Author(s) Gupta, A.; Boas, I.J.C.; Oosterveer, P.J.M.
Source Journal of Environmental Policy and Planning 22 (2020)1. - ISSN 1523-908X - p. 84 - 97.
DOI https://doi.org/10.1080/1523908X.2020.1709281
Department(s) WIMEK
WASS
Environmental Policy
Publication type Refereed Article in a scientific journal
Publication year 2020
Keyword(s) environmental governance - transparency - accountability - empowerment - commodity chains - visibility - traceability - digital surveillance - information and communication technologies (ICTs) - sustainability governance - information disclosure
Abstract Transparency in environmental governance is no longer an uncontroversial answer to problems of accountability and effectiveness. How to design effective transparency systems and in what policy contexts they are effective remain contested issues.
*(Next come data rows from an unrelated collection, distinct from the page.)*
Computed values

Compound	System	Theory	Force pulling the Ge back (at 14.46 fs) [eV/Å]	Force pulling the Ge back (at 30.63 fs) [eV/Å]	Force pulling the Ge back (at 50.62 fs) [eV/Å]	Force pulling the Ge back (at 71.95 fs) [eV/Å]	Force pulling the Ge back (at 96.1 fs) [eV/Å]	Force pulling the Ge back (at 122.44 fs) [eV/Å]
adsorbate-free Si₀.₅Ge₀.₅(100) with p(2×2) dimer buckling	recoil ejection of Ge from the surface, kick 50° from the outward normal at a random open azimuth to the Ge atom, which has 2 Ge-Ge and 1 Ge-Si bonds to the surface and is outermost, 1.22 nm² cell at 0 K, one trajectory after a recoil of 11.74 eV	r2SCAN molecular dynamics	2.07	2.38	1.24	0.71	0.54	0.72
Computed values

amorphous HfO2 between W(110) electrodes, model's only Hf atom bonded to four O and two W in the amorphous HfO2 in a stack
functional: PBEsol on r2SCAN geometries
remark: atoms' shifts narrowly missed their lab check; one small model of the interface; the stack has a lower, rebuilt form; the shift's zero is unsure by a few tenths of an eV; the frozen core made Hf's shifts 21% too large in test molecules
initial-state Hf 4f binding-energy shift (relative to the mean line 3 to 5.5 Å from the metal in the amorphous HfO2): -0.65 eV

| Compound | Space group | Case | Method | Remark | Result |
|---|---|---|---|---|---|
| tetragonal In₂Ba₄O | I4₁/amd, no. 141 | indium-site silicon (Si_In), 1 of 8 replaced | DFT-r2SCAN | - | substitutional energy 0.6 eV |
| RbKAuSb | P21/m | Ba substituting for Rb, 1 in 8 | DFT-PBEsol | - | substitutional energy -0.2 eV |
| tetragonal InPd₂Tm₂ | P4/mbm, no. 127 | - | DFT-PBEsol | - | lattice constant a 7.510 angstrom; unit cell dimension c 3.761 angstrom; mass per unit volume 10.42 g/cm³; mean nearest-neighbour (NN) spacing 2.829 angstrom; separation of the closest pair of atoms 2.773 angstrom |
| tetragonal SnAg₈(001) surface | I4/mmm, no. 139 | film 6.1 angstroms in thickness | HISS | doubtful | D(E) averaged from about 0.2 eV below to about 0.2 eV above EF 0.227 states/eV per atom |
| monoclinic ordered Sn₀.₁₈₇₅Si₀.₈₁₂₅ | Pm, no. 6 | tin-site lead (Pb_Sn) (site 2 of 3), 1 of 6 replaced | HSE12s+SOC | - | calculated largest eigenvalue gap in the neighborhood of the Fermi level 0.280 eV; calculated energy gap between occupied and unoccupied states 0.280 eV |
| tetragonal AlInMg | I4mm, no. 107 | neutral aluminum vacancy (V_Al), 27 atoms per supercell, pure elements as reference | DFT-HSE06 | doubtful: it includes the strain energy of another functional's geometry | E_f 0.1 eV |
| orthorhombic ordered Cd₀.₄Zn₀.₆S₀.₈Se₀.₂(010) surface | Imm2, no. 44 | film 7.9 angstroms in thickness | HISS | - | electron affinity χ 3.6 eV |
| rhombohedral SnInAu₂(11-20) surface | R3m, no. 160 | film 5.9 angstroms in thickness | DFT-HSE06 | doubtful | work function Φ 4.3 eV |
| orthorhombic CrSbS₃(001) surface | Pnma, no. 62 | film 18.8 angstroms in thickness | DFT-PBEsol | - | max. atomic spin moment ms 2.770 Bohr magnetons |
| corundum-type V₂O₃ | - | vanadium-site zirconium (Zr_V), 1 of 16 replaced | DFT-r2SCAN | - | D(E) averaged from about 0.4 eV below to about 0.4 eV above EF 0.437 states/eV per atom; spin polarisation near the Fermi level 99.36 %; net spin magnetic moment per cell 31 Bohr magnetons; max. atomic spin moment ms 1.723 Bohr magnetons |
| tetragonal TaNaN₂(110) surface | I-42d, no. 122 | film 3.8 angstroms in thickness | HISS | - | electron affinity χ 2.5 eV |
| hexagonal NiPdCo₂ | P-6m2, no. 187 | - | DFT-HSE06 | - | magnetic moment per atom 1.2 μB per atom |
| Pb4S3Se | Pmmn | (010) surface, 9.0 Å film | DFT-PBEsol | - | electron affinity χ 3.6 eV |
| tetragonal La₄Ba₂As₃N₂(101) surface | I4/mmm, no. 139 | film 4.8 angstroms in thickness | DFT-PBEsol | - | D(E) averaged from about 0.2 eV below to about 0.2 eV above EF 0.591 states/eV per atom |
| monoclinic ordered Mg₀.₄Cd₀.₄Hg₀.₂S(010) surface | Cm, no. 8 | film 8.2 angstroms in thickness | DFT-r2SCAN | - | ionization energy 6.4 eV |
| Ti₂CO | - | (110) thin film, t ≈ 8 Å, outermost Ti atoms replaced with V | DFT-r2SCAN | doubtful | work function Φ 4.2 eV |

This special section, consisting of this introduction and four research articles, interrogates complex and potentially conflicting links between transparency, accountability, empowerment and effectiveness in environmental governance. Building on existing literature and the four contributions, we discuss persisting diversity in varieties of transparency, the evolving dynamics of commodity chain transparency, and the consequences of emerging novel forms of digitalized transparency. As we show, the contributions to this special section interrogate in novel ways the transformative potential of transparency, through shedding light on the performative effects of transparency in ever more complex environmental governance contexts. These contexts may include, inter alia, the growing ubiquity of traceability in transnational commodity chains, the need for ever more anticipatory (ex-ante) forms of environmental governance, and an ever-broadening quest for digitally monitored environments. In particular, the impacts of the realtime ‘radical’ transparency engendered by use of novel digital technologies remain under-analyzed in the sustainability domain. We conclude by raising several critical concerns that deserve further scientific research and policy debate.